***** PASSAGE PROVIDED *****
DIY your own wrapping paper to give out your eight Hanukkah gifts.
What you'll need: foam food trays, scissors, blue paint, pen, roller, white art paper
Make it: Cut plastic foam food trays into four blocks to use as stamps. On the back of each block, draw the outline of a dreidel with a ballpoint pen, pressing hard. Draw backwards Hebrew symbols within each dreidel (symbols will be reversed when stamped). Add lines to fill in extra space surrounding dreidel. Using a roller, roll paint over plastic foam blocks, and press image onto white art paper. Let paint dry completely before you wrap the gift, and top with a matching bow.
Use materials you have laying around the house to make a version of this traditional Jewish toy.
*****
▶ **TO DO**:
1) Using the wrapping paper instructions, explain why the Hebrew symbols have to be drawn backwards on the foam blocks. Keep it to one or two sentences.
2) According to the wrapping paper instructions, how many blocks should the plastic foam food trays be cut into?
***** DATASET ENTRIES *****
compound & space group & system & functional & result \\
\hline
rhombohedral Si5CGe4 & #160 & - & r²SCAN & near-Fermi-level density of states (DOS, window half-width ≈ 0.4 eV) 0.068 states/eV per atom \\
monoclinic Li3GaAl2O6 & #12 & neutral vacancy on the Li sublattice (VLi) (site 1 of 2), 36-atom supercell, referenced to the pure elements & GGA-PBEsol & formation energy E_f 4.94 eV \\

EAM (force field) predicts that monoclinic PtAg2Au2 (P2/c, monoclinic) (2:2 superlattice) has a bulk modulus B0 of 150 GPa.
DFT-PBEsol predicts that hexagonal Cd2SSe (P63mc, hexagonal) has an effective mass of electrons of 0.08 m0.
DFT-r2SCAN predicts that chalcopyrite magnesium germanium diphosphide (remark: doubtful) has an effective mass of electrons of 0.35 m0.
vdW-DF2 gives trigonal YScIn (P3m1, trigonal) (4:4 superlattice) (remark: doubtful: it includes the strain energy of another functional's geometry) a heat of formation of -0.23 eV/atom.
PET-MAD-S 1.6 (machine-learned potential) predicts that vacancy-ordered double perovskite cesium chlorostannate has a heat of formation of -1.81 eV/atom.
DFT-PBEsol predicts that cubic SiGeO4 (F-43m, cubic) has a volume of 18.9 Å^3/atom.
DFT (LDA) gives CdMnO2 (P3m1) (remark: not the ground state) a density ρ of 6.013 g/cm3, a mean NN distance of 2.011 Å, a length of lattice vector a of 3.392 Å, a cell parameter along the c axis of 5.524 Å and a mean bond length at the Mn site for 4-fold coordination of 1.991 Å.
DFT-PBEsol gives Ni4Co (I4/m) a density of states N(E) averaged over approximately EF ± 0.4 eV of 1.334 states/eV per atom, a spin polarization ratio near the Fermi energy of -65.13 % and a largest on-site spin moment of 1.705 Bohr magnetons.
At the DFT (r2SCAN) level, tetragonal O6RbScTi2 [I-42m, no. 121] (pressure: 10 GPa) shows a mean electron effective mass of 1.33 m_e.
According to DFT (r2SCAN), α-quartz O2Si [P3221, no. 154] (under biaxial strain of +1% in the (0001) plane, other dimensions fixed) has a mean electron effective mass of 0.50 m_e. Experiment gives O2Si (amorphous) an electron mass of 0.5 m_e (film, tunnelling effective mass, thermally grown thin oxide, Fowler-Nordheim tunnelling).
According to PBE+D3, trigonal AlGaSb2 [P3m1, no. 156] (-0.75% uniaxial strain parallel to [11-20]) has a mean electron effective mass of 0.05 m_e.
At the DFT (PBE) level, monoclinic As3BiS12Zr2 [Pm, no. 6] (remark: doubtful) shows a mean electron effective mass of 1.19 m_e.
*****
▶ **TASK-BY-TASK OUTPUTS**:
1) The Hebrew symbols are drawn backwards within each dreidel because they will be reversed when stamped.

2) Four blocks.